With the advent of the web and in particular the social aspects of this new medium we should expect better than evaluation of articles based on the quality of the journal that it was published in. In the words of Eugene Garfield, the inventor of the impact factor:
“In order to shortcut the work of looking up actual (real) citation counts for investigators the journal impact factor is used as a surrogate to estimate the count. I have always warned against this use”. Eugene Garfield (1998)
Scientific publishing is now digital with every article having an universal digital identifier (DOI). However, as an author I can get (for free) much more information about how people are using the content from this blog than for articles I published. Information about the number of downloads, citations in other articles, in scientific blogs or in bookmarking services could help us sort through information in a better way than relying solely on journal editors (impact factors). We should be using the social web to re-sort articles after peer-review to reflect our preferences:
How would we build such a personalized sorting system ? In the words of the chief-editor of Nature:
(…) nobody wants to have to wade through a morass of papers of hugely mixed quality, so how will the more interesting papers in such an archive get noticed as such? Philip Campbell

It is obviously challenging to use some of those metrics mentioned above as signals to rank the important of individual articles when they are so easy to game. On the other hand some of them are already useful and working today. I already subscribe to RSS feeds from some users of Connotea that consistently bookmark articles that I find useful. Similarly through FriendFeed I get recommendations of articles to read from people I trust. So, although I do not have a clear solution on how to build such a system I think there is a need for it and there are clear ideas to try.
Here is something like a mind-map of what I think would work best, a mixture of the social recommendations of FriendFeed with the pure algorithmic ideas of Google News:

These ideas of sorting based on measures of usage is already being tested by the new Frontiers journals. These are a series of open access journals published by an international not-for-profit foundation based in Switzerland. As PLoS ONE, these journals aim to separate the peer-review process of quality and scientific soundness from the more subjective impact evaluation. In practice they are doing this by publishing research in a tiered system with articles submitted to a set of specialty journals. The articles are evaluated based on the reading activity of the users and the top 10% advance up to the next tier journal.
So far Frontiers has started with neuroscience specialty journals with a single top tier journal (Frontiers in Neuroscience) but if this is successful they could easily add other disciplines and have a third tier on top of very general content. In order to contribute to the evaluation procedure, readers must fill out their profile. This information is taken into consideration since they will rank users usage metrics differently according to their expertise.
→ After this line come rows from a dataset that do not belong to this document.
Calculated properties

| crystal | case | method | remark | ground-state Bader charge of C [e] | final-state Bader charge of C, including the core-hole charge [e] | adsorbate Bader electron gain in the core-hole state (overstates charge transfer) |
|---|---|---|---|---|---|---|
| dehydrated amorphous SiO2 with strained, exposed Si sites and 1.4 free OH/nm² | C atom (in C3H8N; bonded to 3 H and N) of reacted Zr(NEtMe)4 (split into C9H24N3Zr (on O and Si) and C3H8N (on Si)), surface concentration Γ = 0.69 nm⁻² | r2SCAN on r2SCAN+rVV10 geometries | one small patch, and a learned potential made the glass; the surface is metastable, as it has a lower form; other products may be lower | 0.39 | -0.76 | 0.04 |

DFT results

When the radium boride RaB6 in No. 221 is calculated with r2SCAN+rVV10, the volume per atom is 11 Å³ per atom.
When MnAlTi5TaO16 in No. 35 is calculated with r2SCAN+U, the volume per atom is 10 Å³ per atom.
We ran hybrid DFT (HSE06) on Cu4Si5O12 in No. 114 (non-spin-polarized) and found that its volume per atom is 17 Å³ per atom.
When Al2Cr4O9 in P-3c1 is calculated with hybrid DFT (HSE06), the volume per atom is 9 Å³ per atom.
* Ag2CdSiSe3Te (Cm), -3% biaxial strain in the (100) plane: r²SCAN volume per atom 26 Å³ per atom
* Mn7Pd (Im-3m): LAK DOS near EF (about ±0.2 eV) 0.531 states/eV per atom, spin polarisation of the electronic states near the Fermi level -43.60 %, largest atomic spin magnetic moment 4.009 μ_B
* LaIn2Al (P4/mmm): GGA-PBEsol product of resistivity and electron mean free path in the ab plane 10.88 10⁻¹⁶ Ω m², ρλ along the c-axis 13.57 10⁻¹⁶ Ω m², isotropic Poisson ratio (VRH) 0.246, longitudinal wave velocity of the polycrystalline aggregate 4.080 km s⁻¹, aggregate shear-wave velocity VS 2.368 km s⁻¹, Debye temperature derived from elastic moduli 269.1 K
* Ge4O2SBr2 (C2/m): HISS computed minimum vertical band gap 2.049 eV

No single individual wants to go through all published literature to find the useful information but together we effectively do this. The challenge is how to evaluate specific articles by a combination of metrics to promote them to wider audiences in a way that is not easy to exploit. Kevin Kelly said recently in a Ted Talk that "The price of total personalization is total transparency". Would this bother scientists ? Lets say that a few science publishers get together with some of these scientific social sites (social networks, bookmarking sites) to mimic the Frontiers model in a larger scale. Users would install a browser plugin that would link their scientific profile and social contacts with their reading activity. The publishers could then use this information to create personal reading hubs for users.